Bart Chilton, one of the five commissioners at the Commodity Futures Trading Commission, with other senior officials is discussing whether Bitcoin, a democratic yet controversial crypto-currency, should fall under strict regulation; the former told the Financial Times in one of its media interactions.
“Bitcoin is for sure something we need to explore”, said Bart while calling the virtual currency a “risky” one and the important measures must be taken to tackle the risk involved around it. “We need to ensure that we protect market and consumers, even in what at first blush appear to be ’out there’ transactions,” he opines further.
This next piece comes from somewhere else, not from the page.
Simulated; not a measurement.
{"material": "Nb on Ga₂AsSb(001)", "family": "semiconductors under one contact", "design": {"semiconductor": "Ga2AsSb", "face": "(001)", "contact": "Nb"}, "name": "Nb on Ga₂AsSb(001)", "semiconductor": "Ga2AsSb", "semiconductor_face": "(001)", "contact": "Nb", "contact_structure": "bcc", "contact_space_group": "Im-3m", "spin": "none, so any magnetic order is left out", "terminating_element": null, "segregated_element": null, "method": "Periodic cells of alternating semiconductor and contact, each with two interfaces and its own orientation of the contact, which takes the strain. The learned potential PET-MAD chose each cell's endings and arrangement. Our DFT code then relaxed all but the semiconductor's middle in r²SCAN (PAW, 480 eV). A barrier joins r²SCAN's Fermi level to the bulk's HSE06 band edges through the electrostatic potential in that middle, with spin–orbit coupling in the valence edge. It and the interface energy are means of the cell's two interfaces. The interface energy is against the bulk semiconductor and the strained contact, whose strain energy is the learned potential's, at the chemical potentials given, which are in the middle of any range that is left free, and against the pure element for any added atoms. That with no reservoir has each cell at the potentials that favour it least, of those that the two crystals allow with the difference between the two mixed elements held as given. A relaxation has settled once its forces are under 0.12 eV/Å and the next step promises under 0.03 eV, or once they are under 0.35 eV/Å and two steps have gained under 0.03 eV.", "check_against_measurements": {"summary": "The calculated electron barriers were compared with 84 published values, for cleanly laid metals and a few silicides on 16 semiconductors, and their difference between two semiconductors under one contact was 0.42 eV off (root mean square), or 0.38 eV without two partly finished cases. Diamond, SiC, GaN and ZnO were then set aside, as their barriers had been 0.6 to 1.2 eV off in separate checks of changing the contact, and on the other eleven it was 0.30 eV off, against 0.58 eV for predicting none, with barriers that were 0.16 eV too low on average, and nearly 0.4 eV on ZnS, ZnTe and CdTe. The difference between two contacts on one III–V crystal was worse than predicting none, and so was that between two nitrides or other such compounds on Si or Ge. On Ge, counting a later comparison, six of the seven contacts that were calculated under 0.35 eV measure 0.49 to 0.60. The ordered alloys, InAs, GaSb, AlSb, AlP, BP, BAs, BeTe, CdSe, the polar faces of CdS, compound contacts on any of these but Si and Ge, hole barriers, interface energies and the effect of changing the face are unchecked.", "properties": {"electron barrier": {"bar": "missed, with an error in a change of 0.42 eV, against a bar of 0.40 and 1.50 for predicting no change, once two partly finished cases are counted", "least_change_taken_as_resolved": "0.45 eV"}}, "failed": {"a barrier's change between two contacts on one III–V crystal": "an error in a change of 0.22 eV, against a bar of 0.40 and 0.17 for predicting no change", "a barrier's change between two nitrides or other such compounds on Si or Ge": "an error in a change of 0.36 eV, against a bar of 0.40 and 0.26 for predicting no change"}}, "notes": ["arsenic's chemical potential is against its layers as r²SCAN relaxed them, which lie much further apart than in grey arsenic", "every interface is clean and at 0 K; the search lets the outer 3 to 4 Å of each crystal mix, which for a reactive metal can take up most or all of the contact, as that may be only 11 Å thick", "the search is short and can miss the lowest arrangement, and the barriers have no image lowering or band bending", "the k-mesh is shifted to leave out the zone's centre, so states at a band's very edge aren't sampled; a negative barrier means that the Fermi level lies in the band, and its size is rough", "VASP supplied the band edges' small steps from the k-mesh to the true extrema, and the spin–orbit shift", "the two mixed elements' chemical potentials differ as the energies of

Bitcoin, since its inception in 2008, has been under heavy criticism for its non-traceability and the very chances it creates for money laundering. Despite fresh media interests and wide acceptance, Bitcoin has posed challenges in tackling illegal issues like drugs and pornography.
March this year, a branch of the US Treasury Department made an announcement regarding the firms which exchange or transfer Bitcoins as “money services business.” This means the firms must provide the government with the policies which tackle money laundering effectively. The firms which will not choose to be in compliance with US authorities will be far more risky to do business with.
After the announcement, many companies in North America have been subjected to close their business accounts while some of them have preferred to offshore their business, far away from US legislation. “Bitcoin is after all a world currency,” says Roger Ber, the founder of Bitcoinstore.com.
But there is also another side of the speculation, which mentions the currency would not be circled under CFTC unless it becomes the basis for a derivative contract. The future of Bitcoins in the US still is under the loads of conjectures.